This is where extreme care is necessary, as it is so easy to drive a scalpel or blade into hands or fingers, stopping any further work on the layout for a few days! This is why the purchase of a knife- resistant glove is essential for any cutting project – trust me!
Taking the chisel-bladed tool, I gently pare off the chairs/spike plates from the two ties either side of the cut rail ends (see photo above). It is only necessary to go deep enough to allow for the track joiner. It is important to be very careful not to ‘lift’ the rail from the other spikes/chairs because once damaged, they will not hold the rail securely. If it is to be an insulated joint, then I try to put some bend in the rail before pinning down as insulated rail joiners have less strength. If possible I avoid using insulated joiners on curves for this reason. A worthwhile tip is to use the blade with the bevel facing down, as it will cause the blade to always try to climb back out of the cut. This will help prevent cutting too deep into the tie, or even cutting right through! Please note that the cuts I have made in the photos are larger than they need to be.
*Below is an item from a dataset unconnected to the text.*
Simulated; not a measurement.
{"material": "amorphous La₄₄Ta₃₁Al₂₅ oxide", "nominal_atomic_percent": {"Al": 8.9, "La": 15.66, "O": 64.41, "Ta": 11.03}, "how_its_cells_were_made": "The learned potential PET-MAD-S 1.6 cooled 6 melts of about 101 atoms (starting temperature 4100 to 4500 K) at 90 to 99 K/ps, with its pressure corrected to DFT's, to 45% of their starting temperature, and then to 300 K in a few ps. VASP, in r²SCAN+rVV10 without spin, then relaxed each glass's atoms and volume at 0 K. Springs kept the hot anions from pairing. So fast a quench leaves more disorder than a real glass has, and the composition may really crystallise or unmix.", "cell": "Number 6 of 6. One cell's values scatter about the glass's.", "atoms_in_the_cell": {"Al": 9, "La": 16, "O": 65, "Ta": 11}, "structure": {"method": "A learned potential's quench, last relaxed in r²SCAN+rVV10 by our DFT code.", "cubic_cell_side_angstrom": 11.376, "positions_angstrom": {"Al": [[7.08, 8.83, 8.16], [10.39, 1.8, 8.93], [7.05, 2.99, 6.52], [7.24, 0.82, 8.76], [5.75, 11.14, 11.05], [11.36, 10.87, 5.69], [10.04, 8.64, 7.05], [2.81, 10.48, 0.42], [9.75, 1.94, 5.56]], "La": [[7.08, 6.11, 5.5], [1.77, 10.06, 8.38], [0.92, 3.45, 6.82], [0.27, 10.91, 2.6], [11.08, 7.4, 4.4], [8.22, 1.35, 1.38], [7.92, 10.63, 5.53], [9.77, 10.09, 9.93], [10.63, 6.92, 0.51], [2.55, 5.25, 0.24], [3.35, 1.92, 1.96], [4.46, 8.84, 5.84], [6.26, 6.48, 1.15], [5.45, 3.33, 9.97], [5.54, 10.44, 2.77], [3.44, 5.23, 4.32]], "O": [[7.18, 4.86, 9.96], [1.16, 1.71, 3.2], [8.03, 3.21, 2.99], [9.34, 8.67, 5.46], [4.38, 6.33, 6.3], [1.7, 0.52, 0.47], [6.5, 1.2, 10.4], [4.42, 8.5, 3.51], [8.05, 1.74, 5.82], [9.62, 6.25, 9.68], [8.94, 0.74, 9.16], [10.45, 2.04, 7.17], [7.07, 10.56, 0.67], [8.04, 10.88, 3.04], [0.64, 9.73, 4.56], [10.2, 8.65, 2.46], [5.79, 10.51, 4.99], [9.44, 3.17, 9.71], [4.01, 6.37, 10.0], [11.28, 7.4, 6.92], [2.82, 0.77, 9.04], [2.11, 7.27, 3.92], [7.86, 4.49, 7.21], [9.81, 11.0, 1.01], [3.2, 2.56, 6.14], [0.14, 0.43, 9.63], [4.26, 4.36, 8.27], [5.06, 10.21, 9.78], [6.23, 5.5, 3.31], [10.49, 3.25, 4.68], [1.54, 7.22, 1.18], [8.62, 5.67, 1.38], [1.35, 4.46, 4.71], [10.36, 3.15, 2.0], [10.15, 0.38, 4.82], [4.33, 11.35, 0.72], [7.07, 10.61, 8.0], [3.44, 10.75, 6.75], [6.5, 2.23, 8.01], [0.66, 2.83, 9.2], [6.58, 8.21, 6.58], [2.01, 3.97, 2.11], [3.88, 6.21, 2.03], [3.49, 0.4, 3.86], [10.53, 4.94, 7.8], [11.06, 5.46, 2.68], [7.18, 8.33, 2.4], [0.02, 8.26, 9.45], [4.26, 3.27, 3.55], [1.8, 5.71, 7.84], [6.28, 3.76, 5.15], [8.82, 8.58, 8.27], [10.92, 10.18, 7.25], [3.51, 8.16, 8.22], [0.74, 5.75, 10.31], [5.68, 4.03, 1.18], [9.03, 5.81, 4.34], [1.21, 0.73, 6.03], [3.03, 2.86, 10.98], [2.36, 9.73, 1.93], [8.89, 8.52, 0.1], [6.17, 7.94, 9.4], [4.52, 8.32, 0.57], [6.03, 1.64, 2.38], [2.62, 9.45, 10.42]], "Ta": [[1.74, 1.62, 10.17], [6.07, 3.51, 3.06], [3.03, 0.83, 5.61], [9.26, 4.71, 2.82], [3.63, 6.05, 8.06], [8.75, 4.68, 8.95], [4.44, 8.46, 10.03], [2.94, 7.87, 2.36], [8.56, 9.42, 1.77], [0.51, 3.47, 3.2], [0.0, 6.44, 8.69]]}}, "density": {"method": "The volume that VASP's r²SCAN+rVV10 gave after the learned potential's quench.", "known_error": "It was 4% from the measured density (root mean square) in 45 oxide glasses and dense films.", "g_per_cm3": 6.2}, "thermal_conductivity": {"method": "Calculated by the harmonic theory of Allen and Feldman, in r²SCAN+rVV10 without spin, by our plane-wave PAW DFT code. That relaxed the cell's atoms again at its volume, to 0.003 eV/Å, and found its force constants by perturbation theory, at 500 eV and Γ. They were interpolated to 4×4×4 wavevectors, with the long-ranged forces of the Born charges. A mode's diffusivity sums its couplings to the others by the heat flux, and we gave that sum's delta function a Gaussian's standard deviation of 1 meV, which is four spacings of the lower half of the modes. The modes have Bose–Einstein statistics, and the structure is frozen at every temperature. Anharmonicity, the long free paths of sound waves, any electrons' heat and a film's interfaces are left out.", "known_error": "It usually reads low, and it failed its check on films. For about 55 bulk oxide glasses at room temperature, it gave a median 0.8 of the measured value, and 0.65 to 1.1 for eight in ten. About a quarter of those were measured as diffusivities, which we multiplied by our own heat capacities. For 19 oxide and nitride films the median was 0.8 too, but that range was 0.5 to 1.6, and it predicted the changes between one laboratory's films no better than assuming none. In–Zn and In–Ga–Zn oxides read 0.45 to 0.75, and no oxide of Hf or Zr could be checked. Other temperatures are nearly unchecked, and the cold values can be much lower still, as Si₃N₄'s was at 100 K.", "cautions": ["Some of these results are doubtful; see the notes after them."], "at_300_k_w_per_m_k": 0.655, "along_x_y_and_z_at_300_k_w_per_m_k": [0.678, 0.66, 0.626], "by_temperature_w_per_m_k": {"100 K": 0.351, "150 K": 0.466, "200 K": 0.55, "250 K": 0.611, "300 K": 0.655, "400 K": 0.71, "500 K": 0.742, "600 K": 0.761}, "notes_on_the_results": {"cautions": ["In this cell, some interpolated modes away from Γ are imaginary, and are left out."]}}, "dielectric_response": {"method": "Perturbation theory in r²SCAN+rVV10 by our DFT code, on a shifted 2×2×2 mesh, with the ions' part from the harmonic modes at Γ. One soft mode can dominate that part in a cell.", "known_error": "These weren't themselves checked against measurements. In 356 oxide cells both constants were a median 2% above those of a method in VASP, whose static constant erred by about 25% against measured oxides. That one was 1.6 to 1.8 times too high for five of nine films with much La or Zr, and only 0.4 to 0.6 of the four highest measured constants, those of Nb₂O₅, SrTa₂O₆, LaLuO₃ and a bismuth borate.", "electronic_dielectric_constant": 3.81, "static_dielectric_constant": 18.0, "mean_born_charges_e": {"Al": 2.78, "La": 4.19, "O": -2.3, "Ta": 5.25}}, "run_times": ["r²SCAN+rVV10 relaxation, perturbation theory with a field and Allen–Feldman sums in our DFT code (101 atoms): 682 s on 16 vCPUs (AMD EPYC)."]}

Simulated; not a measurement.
{"formula": "Ba2SeS6", "space_group": "P-1", "property": "dielectric response", "method": {"name": "r²SCAN perturbation theory for the field, and r²SCAN+rVV10 finite displacements for the vibrations, at 0 K", "program": "dft", "known_error": "In our tests against measurements, in r²SCAN, electronic permittivities of main-group and closed-shell compounds were typically 4% too high (65 crystals), and static ones under 20 were 4% off (85, mostly measured at room temperature)."}, "notes": ["In our tests on crystals that have gaps under 1.5 eV and no Pb or Bi, the electronic permittivity was up to 40% off.", "The indices and the reflectance, at normal incidence, hold well below the gap and above the vibrations, and the polarisability is by Clausius and Mossotti's relation. A single permittivity is a mean over directions, and the single index and the reflectance follow from the mean electronic permittivity. The principal indices are listed lowest first, and the birefringence is their spread.", "Tensors have x along a and y in the plane of a and b, and a Born tensor is that of the atom at its site's listed position, with a row for each direction of the field. An element's sites are numbered in the structure's order.", "The listed frequencies are harmonic, at Γ and transverse, with each degenerate set given once. Stability away from Γ wasn't calculated.", "The remaining notes are on the crystal's structure and ground state.", "The gap in r²SCAN+rVV10 is typically 20 to 30% too narrow, by our tests."], "caution": "Some of these results are doubtful; see the notes after them.", "values": {"static_permittivity": 11.6, "electronic_permittivity": 5.59, "ionic_permittivity": 6.0, "refractive_index": 2.36, "principal_refractive_indices": [2.145, 2.317, 2.606], "birefringence": 0.461, "reflectance_below_the_gap": 0.164, "electronic_polarisability_Å3_per_formula_unit": 35.8, "static_permittivity_tensor": [[9.59, -0.02, 0.36], [-0.02, 13.7, 2.1], [0.36, 2.1, 11.5]], "electronic_permittivity_tensor": [[4.98, 0.38, 0.62], [0.38, 6.14, 0.6], [0.62, 0.6, 5.65]], "born_charges_e": [{"site": "Ba1", "mean": 2.74, "tensor": [[3.18, -0.18, -0.09], [-0.16, 2.62, -0.15], [-0.01, 0.17, 2.4]]}, {"site": "Ba2", "mean": 2.77, "tensor": [[3.23, 0.28, -0.08], [0.29, 2.26, 0.18], [-0.09, -0.14, 2.83]]}, {"site": "Se", "mean": -1.29, "tensor": [[-0.82, -0.13, 0.2], [-0.21, -1.59, -0.47], [0.21, -0.07, -1.47]]}, {"site": "S1", "mean": -1.01, "tensor": [[-0.92, 0.37, 0.22], [0.62, -0.84, 0.4], [0.16, 0.06, -1.27]]}, {"site": "S2", "mean": -0.04, "tensor": [[-0.76, -0.13, 0.17], [-0.07, 0.44, 1.02], [0.03, 0.84, 0.19]]}, {"site": "S3", "mean": -0.42, "tensor": [[-0.78, -0.06, -0.33], [-0.22, 0.13, 0.65], [0.01, 0.5, -0.61]]}, {"site": "S4", "mean": -1.04, "tensor": [[-1.28, -0.06, 0.13], [-0.07, -1.09, 0.11], [0.1, 0.72, -0.76]]}, {"site": "S5", "mean": -0.11, "tensor": [[-0.41, 0.08, -0.08], [-0.28, -0.07, -1.15], [-0.45, -1.14, 0.15]]}, {"site": "S6", "mean": -1.59, "tensor": [[-1.45, -0.17, -0.13], [0.11, -1.86, -0.6], [0.04, -0.94, -1.47]]}], "infrared_active_frequencies_cm-1": [33, 45, 48, 61, 80, 88, 95, 109, 113, 125, 132, 143, 150, 159, 188, 201, 213, 249, 287, 350, 359, 440, 456, 477], "permittivity_that_each_adds": [1.26, 0.83, 0.09, 0.99, 0.01, 0.17, 0.42, 0.47, 0.08, 0.25, 0.62, 0.07, 0.21, 0.23, 0.03, 0.02, 0.08, 0.0, 0.06, 0.02, 0.02, 0.01, 0.06, 0.01], "other_optical_frequencies_cm-1": [45, 51, 56, 61, 64, 71, 78, 81, 92, 98, 110, 123, 133, 143, 148, 159, 172, 177, 203, 212, 243, 290, 356, 358, 445, 463, 477], "highest_polar_longitudinal_frequency_cm-1": 478}, "structure": {"cell": {"a": 6.223, "b": 8.821, "c": 9.433, "alpha": 76.45, "beta": 87.3, "gamma": 80.09}, "sites": [["Ba", "2i", 0.2417, 0.2675, 0.0416], ["Ba", "2i", 0.2467, 0.7614, 0.5651], ["Se", "2i", 0.3657, 0.8537, 0.1842], ["S", "2i", 0.0192, 0.5, 0.2444], ["S", "2i", 0.1949, 0.8667, 0.9771], ["S", "2i", 0.2428, 0.2635, 0.5337], ["S", "2i", 0.2654, 0.1131, 0.3908], ["S", "2i", 0.2657, 0.4841, 0.3862], ["S", "2i", 0.2954, 0.6598, 0.905]], "relaxed_in": "r²SCAN+rVV10", "starting_structure": "a calculated one from the Alexandria database"}, "ground_state": {"method": "r²SCAN+rVV10", "program": "dft", "energy_above_hull_meV_per_atom": 109, "magnetic_order": "none"}, "notes_on_the_results": {"notes": ["The least direct gap is only 1.37 eV in r²SCAN+rVV10, whose gaps are usually too narrow, so the electronic permittivity and the figures that grow with it may be too large. In our tests r²SCAN's ε∞ was 7% above measurement in GaAs, but 29% in Cu₂O, whose band edge has d states.", "Of the 6.00 that the ions add to the mean permittivity, 1.26 comes from the vibration at 33 cm⁻¹ (kinetic energy 56% S, 24% Se and 19% Ba), 0.99 from that at 61 cm⁻¹ (51% Ba, 32% Se and 17% S) and 0.83 from that at 45 cm⁻¹ (43% Ba, 37% S and 20% Se). The polar vibrations' mean frequency, weighted by what each adds and taken over inverse squares, is 54 cm⁻¹.", "The lowest optical vibration's kinetic energy is 56% S, 24% Se and 19% Ba, and the highest one's 100% S.", "The structure's symmetry forbids piezoelectricity."]}, "run_times": {"this_property": ["r²SCAN+rVV10 finite-difference Γ-point phonons with their ground state, 2 runs (18 atoms): 8.0 min (48 k-points) and 16 min (192 k-points) on 16 vCPUs (Intel Xeon).", "r²SCAN DFPT permittivity and Born charges with their ground state (18 atoms, 48 k-points, further k-points of its own for the field's response): 70 s on 16 vCPUs (AMD EPYC).", "Together these used 6.8 vCPU-hours."]}}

The rail joiner can now be gently slid onto the fixed rail. I always use a new track joiner here unless I am going to add extra droppers or link the rails with a wire soldered to the rail each side of the join. I now pull out both scrap lengths of rail and am left with staggered ends of rail and a couple of inches of just ties (see photo top right).
I now turn my attention to the outside rail and find a similar place 1”-2” (25mm-50mm) from the end of the track length and repeat the process. You will see that I have slipped the scrap length of rail back in where it should be to assist in holding the rail for the second cut and chair/spike removal.
I now pull out both scrap lengths of rail and am left with staggered ends of rail and a couple of inches of just ties (see photo below right).
I gently pull each rail clear of the spikes from the next track length using the flat-faced pliers (again see the following photo). I only need to pull enough to slide into the unoccupied retainers on the pinned rail. I try not to pull more than is necessary. The alternative is to snip the web on the new length about 2” from the end and pull these ties off. I then only have to slide one rail the rest of the way in. It is important to ensure that there is no damage to the end of the rail, snipping off, and/or cleaning up any damage with a small, fine file. I then slide both rails into the rows of empty spikes/chairs before butting the rails up in the new previously positioned track joiners on the fixed rail ends.
  I continue to slide the new rails in until they are completely home. It may be necessary to hold the rail joiner to stop it pushing back and destroying the rail retainers behind it, or use the flat-faced pliers to gently push the rail gently home. If the joiners have to be held to stop them moving, this can done by using the track cutters either on them or behind them, being careful not to squeeze them and damage either the rail or the joiners.
Sometimes I have to keep working on one rail after another and then revisit as I lay the new track so as to ensure that the joint remains almost gap-free. To secure the rails in the track joiner, one method I have been known to use, is to squeeze two V’s into it, one in each rail, but this can distort it and may result in the loss of electrical continuity though this is not a problem if using droppers on every length of rail. The track now has an almost invisible track join that has blended in and will allow stock to roll through trouble-free (see photo left). The left-over lengths of ties and rail are retained as they will come in useful for those short pieces between point-work or gondola loads.
The staggered joining can continue into the straight section, saving on cut track or short sections, or until a parallel join is required. Parallel joints are needed when joining onto turnouts anyway. Unlike the UK, American rail is prototypically laid with staggered joins, and this is why you often see those impressive swaying trains in videoed telephoto shots.